LAWS(PVC)-1917-2-69

NALLASIVAN PILLAI Vs. NRAMALINGAM PILLAI

Decided On February 23, 1917
NALLASIVAN PILLAI Appellant
V/S
NRAMALINGAM PILLAI Respondents

JUDGEMENT

(1.) The petitioner Nallasivan Pillai presented an application under Section 13 of the Legal Practitioners Act XVIII of 1879 against a Second Grade Pleader, Ramalingam Pillai, to the District Court of Tinnevelly on the ground that the said Vakil whom he had engaged to conduct an execution was guilty of improper conduct in the discharge of his professional duty in the matter of that execution.

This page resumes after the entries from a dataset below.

| Formula | Space group | Case | Theory | Remark | ε(-/0) − Ev [eV] |
|---|---|---|---|---|---|
| NaP | P212121 | C on P's site | ML-DD-RSH-CAM | further charges may be stable | 1.04 |
| Cs6AlSb3 | P21/m | Sn on Sb's site | ML-r2SCAN+rVV10 with HSE06 band edges | further charges may be stable | 0.70 |
| CdAs2 | #96 | S-on-As substitution | ML-HSE | further charges may be stable | 1.31 |
| Sr2SnS4 | #40 | N-on-S substitution | ML-r2SCAN+rVV10 with HSE06 band edges | further charges may be stable | 1.44 |
| Mg2InPN4 | #31 | Li-on-Mg substitution | ML-DD-RSH-CAM | further charges may be stable | 1.36 |
| Ba2SrWO6 | #148 | K-on-Ba substitution | ML-DD-RSH-CAM | further charges may be stable | 1.98 |
| PrSbS3 | #11 | Sb on the S site | ML-HSE | further charges may be stable; 4f levels left out | 0.53 |
| LaGaO3 | #62 | Mn-on-Ga substitution | ML-r2SCAN with HSE06 band edges | further charges may be stable | 3.52 |
| HgCl2 | #72 | Li-on-Hg substitution | ML-r2SCAN+rVV10 with HSE06 band edges | further charges may be stable | 1.25 |
| CdInPSe | #160 | Mg-on-In substitution | ML-HSE | further charges may be stable | 0.03 |
| PbTiO4 | #14 | O self-interstitial | ML-r2SCAN with HSE06 band edges | further charges may be stable | 1.96 |
| Ca3AlN3 | P21/c | Be on Al's site | ML-HSE | further charges may be stable | 0.68 |
| MgBeSn2P4 | #82 | C-on-P substitution | ML-DD-RSH-CAM | further charges may be stable | 0.16 |
| MgCa7Se8 | F-43m | Ca on Se's site | ML-r2SCAN with HSE06 band edges | further charges may be stable | 3.56 |
| SnSe2 | #164 | B-on-Sn substitution | ML-r2SCAN+rVV10 with HSE06 band edges | further charges may be stable | 0.59 |
| KCa4(BO3)3 | #40 | N-on-O substitution | ML-r2SCAN with HSE06 band edges | further charges may be stable | 2.52 |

compound  symmetry  theory  result
Ag6Se2S  C2/c  ML-HSE  estimated band gap 0.84 eV
monoclinic FeZnAs2O7  P2_1/c, monoclinic  ML-r2SCAN+U  electron effective mass 0.39 m0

Estimates, from a fitted model

# ML-estimated linear thermal expansion coefficient [10⁻⁶/K]; ML-estimated coefficient of thermal conductivity [W/(m K)]; ML-estimated Debye temperature θ_D [kelvin]
C2Br3F11 | 37, 1.1, 152
La2N | 10, 11, 251
Sm2CoO4 | 11, 2.8, 387
InSb4S7 | 17, 1.0, 214
Rb7W3Cl19 | 32, 1.0, 151
V5O6 | 11, 7.9, 597
CoNb2S6 | 13, 6.9, 292
SnZrO4 (Pbcn) | 4.4, 10, 542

formula; theory; interface energy [J/m²]
ZrRuSi contact on AlGaAs2 (110); ML-r²SCAN; 0.92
# Values estimated by a neural network for known or invented materials

ML-r2SCAN+rVV10 with HSE06 band edges run on Ni (111) contact to 1L-HfSe2 (remark: this method failed a lab check) finished: Φ_Bn = 0.2 eV
ML-DFT (r2SCAN) run on InNb3S6(0001) surface (P6322, hexagonal) finished: vacuum work function = 4.5 eV
ML-DFT (r2SCAN) run on ScAl5V2Mo3 (Ama2) finished: B_0 = 151 GPa
ML-DFT (r2SCAN) run on InFeRhPt (F-43m, cubic) finished: free-carrier plasma frequency = 5.5 eV
ML-DFT (r2SCAN) run on La3Cu2Sn7(110) surface (Cmmm, orthorhombic) finished: vacuum work function = 3.8 eV
ML-DFT (r2SCAN) run on a-HfO2 covered by PtW (remark: a learned potential made the glass; this method failed a lab check) finished: Φ_m,eff = 4.4 eV
ML-DFT (r2SCAN) run on SrCa2GeS4 (P31, trigonal) finished: estimated E_gap = 1.6 eV
ML-hybrid DFT (HSE06) run on a-AlTe (atomic ratio Al:Te = 22:78) (remark: a learned potential made the glass) finished: estimated energy gap excluding band tails = 1.4 eV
Approximate values from a learned model (not first-principles results).

Cs3Tl2ReF16 (P4/nmm, #129), (102) face, from the bulk band edges / ML-r2SCAN / IP 8.65 eV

Estimates from a network trained on simulations for real and hypothetical materials (not calculations):

Task: estimate the ML-r²SCAN and HSE06 result for Ba2Zn3Se5 (I-4m2).
Answer: largest piezoelectric shear constant d 7 pC/N

Task: estimate the ML-r²SCAN+U and HSE06 result for HoLuMgMnO6 (R3).
Answer: largest piezoelectric shear constant d 5 pC/N

Task: estimate the ML-r2SCAN result for BaZnHf2O7 (Ama2).
Answer: largest piezoelectric shear constant d 12 pC/N

Q: What does ML-r²SCAN+rVV10 and r²SCAN give for CuSbCl4 (Pna21)?
A: The largest piezoelectric shear constant d is 24 pC/N.

Task: estimate the ML-r2SCAN result for CuInCl4 (P-42c).
Answer: largest piezoelectric shear constant d 22 pC/N

Q: What does ML-r²SCAN+U and HSE06 give for K3Mn2F7 (P21)?
A: The largest piezoelectric shear constant d is 6 pC/N.

Task: estimate the ML-r2SCAN result for Sb4Ge3O12 (I-43d).
Answer: largest piezoelectric shear constant d 1.8 pC/N

Q: What does ML-r2SCAN give for Ca3In4O9 (Cmm2)?
A: The largest piezoelectric shear constant d is 11 pC/N.

Task: estimate the ML-r2SCAN result for Zn2GeS4 (I-42m).
Answer: largest piezoelectric shear constant d 5 pC/N

Task: estimate the ML-r²SCAN+U and HSE06 result for ZnCrSeH5 (P63mc).
Answer: largest piezoelectric shear constant d 5 pC/N

Task: estimate the ML-r²SCAN+rVV10 and r²SCAN result for Ag2SnTeS2 (Imm2).
Answer: largest piezoelectric shear constant d 17 pC/N

Task: estimate the ML-r2SCAN result for BaGeS2 (Pm).
Answer: largest piezoelectric shear constant d 14 pC/N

Estimates, from a fitted model

For each compound: ML-estimated band-gap energy [electron-volts]; ML-estimated Debye characteristic temperature [K]; ML-estimated static relative permittivity
Gd$_3$AlO$_6$: 5.97 419 14
BaCdSnSe4: 2.22 174 11
Zn0.95Ni0.05CN2 (I-42d): 4.03 357 6.6
KH$_{0.01}$Li$_{5.99}$IrO$_6$: 0.81 478 12
Pb$_{0.57}$Sn$_{0.43}$Se: 0.12 184 260
Sr2Ni0.97Co0.03Tb2O6: 2.95 381 19
Sr$_2$Sb$_7$HO$_{14}$: 2.95 242 11
ZrHgSe$_3$: 1.06 176 30
orthorhombic Li$_4$H$_6$Se$_2$O$_{11}$ (Fdd2, orthorhombic): 5.65 356 5.4
TiCoSb0.95Sn0.05: 0.96 411 30
Ca$_2$PCl: 2.50 360 11
La2Eu2Al2SeO8: 2.27 396 15
Sr2SmTa0.6Nb0.4O6: 4.06 413 29
K₂Na₀.₆Ag₀.₄TbF₆: 5.72 302 8
La2CaSnO6 (P21/m): 4.43 429 20
Ga$_{0.26}$Al$_{0.74}$As$_{0.91}$Sb$_{0.09}$: 1.87 362 11
Sc2ZnSe1.24S2.76: 1.83 325 14
rhombohedral Ba$_{0.6}$Sr$_{0.4}$OsF$_6$ (R$\bar{3}$, rhombohedral): 2.07 251 7.5
Na$_9$Ca$_5$Mn$_3$HN$_{10}$: 1.27 423 13
TlGeSbSe$_2$S$_2$: 1.66 163 28
Sr2CrO5: 1.80 346 10
BGaP$_2$: 2.12 599 11
La$_3$LuS$_6$: 2.11 280 20
Ba$_2$ZnO$_2$Mg$_2$Se$_2$: 3.26 286 14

C7H11N3O5 [P21]; ML-r2SCAN+rVV10; estimated band gap 4.04 eV
Ru [Im-3m], dilute Rh solute; ML-r2SCAN; heat of solution from its element 0.03 eV
amorphous Zr90Y10 oxide; ML-r2SCAN (remark: a learned potential made the glass); static dielectric constant 23.7
AlCu5AsS4 [P63/m]; ML-HSE06; estimated band gap 0.00 eV
Ni<sub>4</sub>B<sub>3</sub> deposited on GaAs(110); ML-r2SCAN with HSE06 band edges (remark: this method failed a lab check); electron barrier 0.53 eV
LiCeYS4 [P21/m], (101) surface; ML-r2SCAN+rVV10; ionization energy 5.94 eV
Cu(111) in contact with HfSi<sub>2</sub>(101) (C49 type); ML-r2SCAN+rVV10 (remark: this method failed a lab check); work of separation 2.98 J/m²
face-centered cubic Pd, single selenium impurity atom; ML-r2SCAN; heat of solution from its element -0.06 eV
Pd<sub>2</sub>In<sub>3</sub> (01-12) [P-3m1]; ML-r2SCAN; work function 4.38 eV
interface of β-Al<sub>0.75</sub>In<sub>0.25</sub>GaO<sub>3</sub> with β-Al<sub>1.25</sub>Ga<sub>0.75</sub>O<sub>3</sub>, strained to β-AlIn<sub>0.25</sub>Ga<sub>0.75</sub>O<sub>3</sub> (−201); an ML model of a dielectric-dependent hybrid + spin-orbit coupling (remark: this method failed a lab check); electron barrier from the first layer into the second 0.50 eV
Pd<sub>5</sub>Ni<sub>6</sub> [P-3m1]; ML-r2SCAN, quasi-harmonic to first order; mean linear thermal expansion at 300 K by r2SCAN 13.2 10⁻⁶/K
YSm<sub>2</sub>N<sub>3</sub> [P-3m1], neutral missing nitrogen atom (v<sub>N</sub>), nitrogen-rich environment; ML-r2SCAN; formation energy 2.50 eV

Approximate values from a learned model for real and hypothetical materials (not calculations).

Formula & Symmetry & Case & Theory & Remark & Result \\
\hline
Cd1 Mn1 Te2 & I-42d, #122 & antisite cadmium on the tellurium sublattice & ML-HSE06 hybrid DFT & further charges may be stable & (−1/0) defect level above the top of the valence band 1.87 eV \\
F11 Hg1 Nb2 & Ibam, #72 & - & ML-r2SCAN meta-GGA & - & bare plasma frequency ω$_{pl}$ 0.72 eV \\
In3GaSb4 & P-43m & interstitial H & an ML model of the study of a defect (r2SCAN+rVV10, against HSE06's band edges) & further charges may be stable & E$_{form}$ (mid-gap Fermi level, growth conditions favoring the defect) 1.73 eV \\
monolayer PtTe2 on TiSe2 & - & - & ML-r2SCAN+rVV10 with HSE06 band edges & this method failed a lab check & n-type barrier height 0.98 eV \\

Estimates, from a fitted model

For each compound: ML-estimated thermal conductivity k [W/(m K)]; ML-estimated modulus of compression [GPa]; ML-estimated enthalpy of formation [eV/atom]
Zn(AsH3)BaO3 [Pna21] is 1.4 33 -1.5
GaMg₂B₀.₉₆N₀.₀₄O₅ is 5.4 150 -2.8
KBa₂NF₂ is 0.8 42 -2.3
SbH₈C₂N₄O₄F is 1.0 19 -0.70
GaGeTe3 is 1.0 35 -0.27
YbMn₂Bi₂ is 2.9 39 -0.36
Ga₃Al₅S₁₂ [Ia-3d, No. 230] is 2.5 72 -1.2
PrCo4P12 is 8.0 150 -0.59
Zr₀.₆₃Ti₀.₃₇CoSb is 12 130 -0.73
Tl₃Mo₂PSe₇ is 0.64 28 -0.45
BiLaNi is 1.8 72 -0.80
Yb3SiCu7 is 22 90 -0.31
Rb₃Bi₂F₆Cl₃ [P-3m1, No. 164] is 0.55 25 -2.3
CuCo1.32Sn0.68S4 [Fd-3m] is 2.3 90 -0.52
InNiN is 23 150 -0.07
La₃EuTa₃NiO₁₄ is 1.9 160 -3.3
Tb4C9S19 is 1.6 29 -0.62
MnSi₂ is 10 150 -0.28
Sr3Ag6As4S12 is 0.44 39 -0.70
NbSeSi is 14 61 -0.80
CuCo₀.₂₈Sn₁.₇₂S₄ is 1.2 65 -0.50
Li2LuAlF8 is 3.3 80 -3.9
Pr₂ZnTe₄ is 1.0 44 -1.4
Cr₂As₃H₁₂N₃O₁₂ is 1.7 31 -1.0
{"formula": "CdCs₂F₄", "sg": "I4/mmm", "case": "Cs self-interstitial, in the growth that favours it most", "xc": "ML-r2SCAN+rVV10 with HSE06 band edges", "remark": "further charges may be stable", "formation energy with Fermi level in mid gap [eV]": 0.83}
{"formula": "AlCu₂YSr₂O₇", "sg": "Ima2", "xc": "ML-r2SCAN+U", "mean electron effective mass [m_e]": 1.10}
{"formula": "ZrNbRu2", "sg": "P4/mmm", "case": "(113) surface", "xc": "ML-r²SCAN", "surface energy [J/m2]": 2.25}
{"formula": "Mo(110)–ML MoSi₂N₄ interface", "xc": "ML-r2SCAN+rVV10 with HSE06 band edges", "remark": "this method failed a lab check", "electron barrier [eV]": -0.05}
{"formula": "carbon (C)", "sg": "P6₃/mmc", "case": "silver dissolved at low concentration", "xc": "ML-r2SCAN+rVV10", "heat of solution from its element [eV]": 7.61}
{"formula": "Fm-3m CdF2(111) on P4/nmm ThOTe(001)", "xc": "ML-r2SCAN+rVV10", "remark": "this method failed a lab check", "work of separation [J/m²]": 0.42}
{"formula": "Sc₂Si₄O₁₁", "sg": "Cm", "xc": "ML-HSE", "predicted band gap [eV]": 6.45}
{"formula": "Rh₃Fe₁₅AlMg₄Ba", "sg": "Pmma", "xc": "ML-r²SCAN", "predicted band gap [eV]": 0.00}
{"formula": "amorphous La47Al32P21 oxide", "xc": "ML-r²SCAN", "remark": "a learned potential made the glass", "formation energy [eV/atom]": -3.38}
{"formula": "72.1MgO-18.6ZrO₂-9.3Bi₂O₃ glass (mol%)", "xc": "ML-r2SCAN+rVV10", "remark": "a learned potential made the glass", "density [g/cm³]": 4.98}
{"formula": "tetragonal CrO₂(100)/cubic SrSe(100) contact", "xc": "ML-r2SCAN+rVV10 with HSE06 band edges", "remark": "this method failed a lab check", "electron barrier [eV]": 2.72}
{"formula": "Si₀.₈₄Sc₀.₁₆O₁.₃₉₆N₀.₃₄₉ glass", "xc": "an ML model of a learned potential", "density [g/cm³]": 2.59}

| crystal | symmetry | case | method | remark | result |
|---|---|---|---|---|---|
| LiI (lithium iodide) | P63mc, #186 | (21-30)-oriented surface, from the bulk band edges | ML-r2SCAN+rVV10 | - | ionization potential 6.9 eV |
| FeIr6Ti5 | Immm, #71 | (011)-oriented surface | ML-RPBE | - | adsorption energy of H by RPBE -0.6 eV |
| K4Ni6AsP3H4O20 | C2/m, #12 | - | ML-r2SCAN+U and HSE06 | - | electronic permittivity 2.8 |
| TaIr3/CdZnTe2(001) Schottky junction | - | - | ML-r2SCAN with HSE06 band edges | this method failed a lab check | electron barrier 1.0 eV |
| TlCaSBr | R3m | - | ML-HSE | - | estimated band gap 3.3 eV |
| CuGa3As2Se2 | P-4m2, #115 | - | ML-r²SCAN | - | electronic permittivity 11 |
| BaMgSn2 | I-42m | - | ML-r²SCAN | without LO-TO splitting | top optical phonon 227 cm⁻¹ |
| BaNiAs2O7 | P21/c, #14 | V_{Ni}⁰ center, Ni-rich chemical potentials | ML-r2SCAN+U | - | defect formation energy 5.7 eV |
| β-(Al0.75In0.25)2O3/β-AlIn0.5Ga0.5O3 heterojunction on a (001) β-Ga2O3 substrate | - | - | an ML model of a dielectric-dependent hybrid with spin–orbit coupling | this method failed a lab check | hole barrier from the first layer into the second -0.3 eV |
| amorphous hafnium aluminum silicon lutetium oxide (Al/(Hf+Al+Si+Lu) = 0.17, Si/(Hf+Al+Si+Lu) = 0.16, Lu/(Hf+Al+Si+Lu) = 0.1) | - | - | ML-r2SCAN+rVV10 | a learned potential made the glass | density 7.4 g/cm³ |
| C7H13ClN2O | Imm2 | (110) surface | ML-r²SCAN | - | ionization potential 5.9 eV |
| Ta2Si/ZnTe(110) Schottky junction | - | - | ML-r²SCAN | - | interface energy 1.6 J/m² |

{"compound": "amorphous P0.54Sc0.46O2.04", "method": "ML-r²SCAN+rVV10", "remark": "a learned potential made the glass", "formation energy [eV/atom]": -3.06}
{"compound": "Tm2CaTiO6", "space_group": "P2_1/c, monoclinic", "method": "ML-r²SCAN+rVV10", "formation energy [eV/atom]": -3.73}
{"compound": "ordered Mg0.5Zn1.5Li", "space_group": "P4/mmm, tetragonal", "method": "ML-r2SCAN meta-GGA", "bulk modulus [GPa]": 47.7}
{"compound": "Pb(111) on MgTiO3(0001) (ilmenite structure)", "method": "ML-r²SCAN+rVV10", "remark": "this method failed a lab check", "work of separation [J/m²]": 0.55}
{"compound": "Ni2(NH2)F3", "space_group": "C2", "system": "(30-1) surface", "method": "ML-r2SCAN meta-GGA", "surface energy [J/m2]": 0.45}
{"compound": "Hg0.375Cd0.625Te/CdSe0.125Te0.875 on Zn0.375Cd0.625Te(001)", "method": "ML-HSE06 + SOC", "remark": "this method failed a lab check", "electron barrier from the first layer into the second [eV]": 0.33}
{"compound": "BeB2S4", "space_group": "I-42d", "system": "(101) surface", "method": "ML-r2SCAN meta-GGA", "ionization energy [eV]": 6.16}
{"compound": "Ba2Mg3In2S3O5", "space_group": "P3, trigonal", "method": "ML-rev-vdW-DF2", "formation energy [eV/atom]": -2.08}
{"compound": "Hf4NbV6Mo2Pd", "space_group": "R3m, rhombohedral", "method": "ML-r²SCAN+rVV10", "shear modulus [GPa]": 50}
{"compound": "a-Al2O3 with a largely disordered PtTi overlayer", "method": "ML-r2SCAN meta-GGA", "remark": "a learned potential made the glass; this method failed a lab check", "effective work function [eV]": 4.03}
{"compound": "antimony(0001) on top of Mo-terminated trimolybdenum silicide (110) (A15 structure)", "method": "ML-r²SCAN+rVV10", "remark": "this method failed a lab check", "work of separation [J/m²]": 2.46}
{"compound": "Cd3BeTe4", "space_group": "I-42m", "method": "ML-r²SCAN0", "remark": "without LO-TO splitting", "highest zone-center phonon frequency [cm-1]": 431}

Properties predicted by machine learning for materials that may not exist (not first-principles results)

[ML-HSE06] Si₂CO₅ (No. 26): estimated smallest direct gap = 6.66 eV
[ML-r2SCAN] SrLa2Sc2O7 (I4/mmm): estimated smallest direct gap = 4.00 eV
[ML-HSE06] MnGeWO₆ (No. 2): estimated smallest direct gap = 2.93 eV
[ML-r2SCAN] BeGa₂H₈ (No. 70): estimated smallest direct gap = 5.30 eV
[ML-r2SCAN] TlGa2AlF6 (P-1): estimated smallest direct gap = 3.25 eV
[ML-HSE06] Ba₃GeO (No. 70): estimated smallest direct gap = 0.46 eV
[ML-r2SCAN] RuBa₂O₃ (No. 186): estimated smallest direct gap = 0.94 eV
[ML-HSE06] AgTl₂LiTe₂ (No. 72): estimated smallest direct gap = 1.36 eV
[ML-HSE06] NbO(SbO4) (Cc): estimated smallest direct gap = 4.18 eV
[ML-r²SCANh] CsTaTeO6 (Imma): estimated smallest direct gap = 4.33 eV
[ML-r²SCAN+rVV10] RbTlIn2Br8 (I-4): estimated smallest direct gap = 3.59 eV
[ML-r2SCAN] GaCu₂LaO₂Se₂ (No. 99): estimated smallest direct gap = 0.64 eV
[ML-HSE06] C₂₂H₁₆Br₂O₈ (No. 2): estimated smallest direct gap = 3.12 eV
[ML-HSE06] PtPd₃Nb₄O₁₄ (No. 227): estimated smallest direct gap = 0.99 eV
[ML-r²SCAN+rVV10] RbLuMnTe3 (Cmcm): estimated smallest direct gap = 1.71 eV
[ML-r²SCAN+rVV10] Pa₂SrS₆ (No. 162): estimated smallest direct gap = 2.15 eV
[ML-r2SCAN] ZnBaMg₂S₄ (No. 31): estimated smallest direct gap = 3.18 eV
[ML-r²SCAN+rVV10] GaLaCs₂Br₆ (No. 14): estimated smallest direct gap = 3.36 eV
[ML-HSE06] Cd₂V₂RbK₃Br₁₂ (No. 44): estimated smallest direct gap = 3.02 eV
[ML-HSE06] K₄GeSe₄ (No. 4): estimated smallest direct gap = 2.96 eV
[ML-HSE06] WLaBaLiO₆ (No. 146): estimated smallest direct gap = 4.67 eV
[ML-HSE06] SrYbCo4O7 (Cc): estimated smallest direct gap = 2.09 eV
[ML-HSE06] NaDySe2 (R-3m) (remark: 4f levels left out): estimated smallest direct gap = 3.67 eV
[ML-r2SCAN] AlEu₃Sb₄ (No. 121): estimated smallest direct gap = 0.23 eV
[ML-HSE06] AlSrIO₆ (No. 163): estimated smallest direct gap = 5.15 eV
[ML-r²SCAN+rVV10] NaKTeS₂ (No. 36): estimated smallest direct gap = 1.22 eV
[ML-HSE06] CeSrO₃ (No. 62): estimated smallest direct gap = 4.19 eV
[ML-r²SCAN+rVV10] W₃Ca₃SeO₁₂ (No. 2): estimated smallest direct gap = 2.15 eV
[ML-HSE06] TiAl₂O₅ (No. 26): estimated smallest direct gap = 4.71 eV
[ML-r²SCAN+U] Ni₅Ti₉O₁₉ (No. 42): estimated smallest direct gap = 0.64 eV
[ML-HSE06] Cs2Rb3Na5Hf5Se15 (R3m): estimated smallest direct gap = 1.92 eV
[ML-HSE06] V2SnO4 (Fd-3m): estimated smallest direct gap = 1.33 eV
Learned estimates of DFT results (not simulated directly).

* bilayer HfTeSe: ML-r2SCAN+rVV10 (remark: this method failed a lab check) work of separation 0.287 J/m²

{"formula": "Br3F4Pu3", "sg": "#220", "xc": "ML-r2SCAN+U", "formation energy [eV per atom]": -3.2}
{"formula": "Ba4Mg9O16Zn3", "sg": "#84", "xc": "ML-r²SCAN", "predicted band gap [eV]": 3.5}
{"formula": "crystalline Hf3NbN4 on a-HfO2, with 2 O/nm² at the interface", "xc": "ML-r²SCAN", "remark": "a learned potential made the glass", "unrelaxed work of separation [J/m²]": 4.5}
{"formula": "Sb", "sg": "C2/m", "case": "dilute Si solute", "xc": "ML-r2SCAN+rVV10", "heat of solution from its element [eV]": 0.6}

Estimates from a network trained on simulations for possibly hypothetical materials.

Calculations on Sr3LaMn2Ta2O12 [No. 1] with ML-r2SCAN+U and HSE06 yield a longitudinal piezoelectric d constant maximised over direction of 4 pC/N.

## AlV3O8 (Cm, No. 8)
ML-r²SCAN+U results
predicted band gap: 0.7 eV

## Y4S3O3 (P-3m1, No. 164)
ML-r2SCAN meta-GGA results
remark: without LO-TO splitting
highest Γ-point phonon frequency: 521 1/cm

## Nb7Fe8MoW8O56 (P-1, No. 2)
ML-r²SCAN+U, with HSE06's ε∞ results
static dielectric constant: 15

## Sr3PdPt6Rh2 (C2/c)
ML-r2SCAN meta-GGA results
Drude plasma energy ħΩ_p: 3.1 eV

## ordered Ba0.5Ca0.5Mn2Sb2 (P1, No. 1)
ML-r²SCAN+rVV10 and HSE06 results
optical dielectric constant: 11

## MgCl2(0001) deposited on AlGaN2(100) [wurtzite (11-20)]
ML-r²SCAN+rVV10 with HSE06 band edges results
valence band offset of MgCl2 with respect to AlGaN2: -2.6 eV

## Zr2SnC (P63/mmc)
ML-PBEsol+SOC results
electron-phonon resistivity at 300 K: 16 μΩ-cm

## TiAl2/InAlP2(001) Schottky contact
ML-r²SCAN with HSE06 band edges results
remark: this method failed a lab check
φ_Bn: 0.9 eV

crystal & method & mass density [g/cm^3] \\
\hline
amorphous Si57La24Al19 oxynitride with 6% N & an ML model of a learned potential & 3.49 \\
amorphous Ge12Se88 & an ML model of a learned potential & 4.01 \\
melt-quenched amorphous S90Sb10 & an ML model of a learned potential & 2.48 \\
melt-quenched amorphous Al2O3-Ta2O5 (molar ratio 93:7) & an ML model of a learned potential & 3.49 \\
melt-quenched amorphous Y2O3–Ta2O5 (69 mol% Y2O3, 31 mol% Ta2O5) & an ML model of a learned potential & 5.95 \\
melt-quenched amorphous Si0.86Mg0.14O1.33N0.35 & an ML model of a learned potential & 2.50 \\
melt-quenched amorphous SiO2–La2O3–TiO2–Al2O3 (72.3 mol% SiO2, 17.5 mol% La2O3, 7.2 mol% TiO2, 3 mol% Al2O3) & an ML model of a learned potential & 3.59 \\
amorphous As34Ta12Te54 & an ML model of a learned potential & 5.46 \\
amorphous Al68Mg24Ta8 oxide & an ML model of a learned potential & 3.55 \\
melt-quenched amorphous SiO2–SrO–MgO–TiO2 (75 mol% SiO2, 10 mol% SrO, 8 mol% MgO, 7 mol% TiO2) & an ML model of a learned potential & 2.53 \\
melt-quenched amorphous Ge86Sn14 & an ML model of a learned potential & 5.06 \\
melt-quenched amorphous S55Si33Te7Ga5 & an ML model of a learned potential & 2.07 \\
amorphous Ga84Sr11Mg5 oxide & an ML model of a learned potential & 4.20 \\
melt-quenched amorphous Si35S24Ge21Se20 & an ML model of a learned potential & 3.11 \\
amorphous Si54Y26Sr20 oxide & an ML model of a learned potential & 3.57 \\
amorphous Si66Al28La6 oxynitride with 35% N & an ML model of a learned potential & 3.02 \\
amorphous Sb44Mg31Al25 oxynitride with 37% N & an ML model of a learned potential & 4.29 \\
melt-quenched amorphous Si0.89Sr0.11O1.11N0.52 & an ML model of a learned potential & 2.80 \\
amorphous S89Mg11 oxynitride with 17% N & an ML model of a learned potential & 2.98 \\
melt-quenched amorphous Ge34Te32S28As6 & an ML model of a learned potential & 4.33 \\
melt-quenched amorphous Si0.76Y0.24O1.64N0.16 & an ML model of a learned potential & 3.01 \\
melt-quenched amorphous Sc2O3–SiO2–Ta2O5–Al2O3 (53 mol% Sc2O3, 29.1 mol% SiO2, 11.1 mol% Ta2O5, 6.8 mol% Al2O3) & an ML model of a learned potential & 4.22 \\
melt-quenched amorphous Se79S21 & an ML model of a learned potential & 3.65 \\
melt-quenched amorphous GeO2–SrO (72 mol% GeO2, 28 mol% SrO) & an ML model of a learned potential & 3.83 \\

(2.) Section 13 relates to the power of the High Court to suspend a pleader or Mukhtear and has clearly no application. Taking it that Section 13 is a mistake for Section 14 even then a charge of unprofessional conduct in the discharge of professional duty made against a pleader can be enquired into only by the presiding officer of the. Court in which the pleader practises. The second Grade pleader, Ramalingam Pillai, having no right to practice in the District Court and the execution matter in which the alleged misconduct took place relating to a decree of the Tinnevelly Sub Court on its Small Cause side, the charge should not have been made to the District Court and could not be taken congnizance of or enquired into by the District Judge.

(3.) The District Judge, however, overlooked this point went elaborately into the matter, examined the petitioner Nallasivan Pillai on solemn affirmation as petitioner s witness, found his allegations against the Vakil to be wholly false and dismissed the petition on the 2nd September 1916. It goes without saying that the learned District Judge quite honestly believed himself to have jurisdiction to make that enquiry, neither the petitioner, Nallasivan Pillai, nor the second Grade Pleader, Ramalingam Pillai, (who was represented in the enquiry by another Vakil Aruinugam Pillai) having evidently brought to the notice of the District Judge that the District Judge had no jurisdiction to make such enquiry.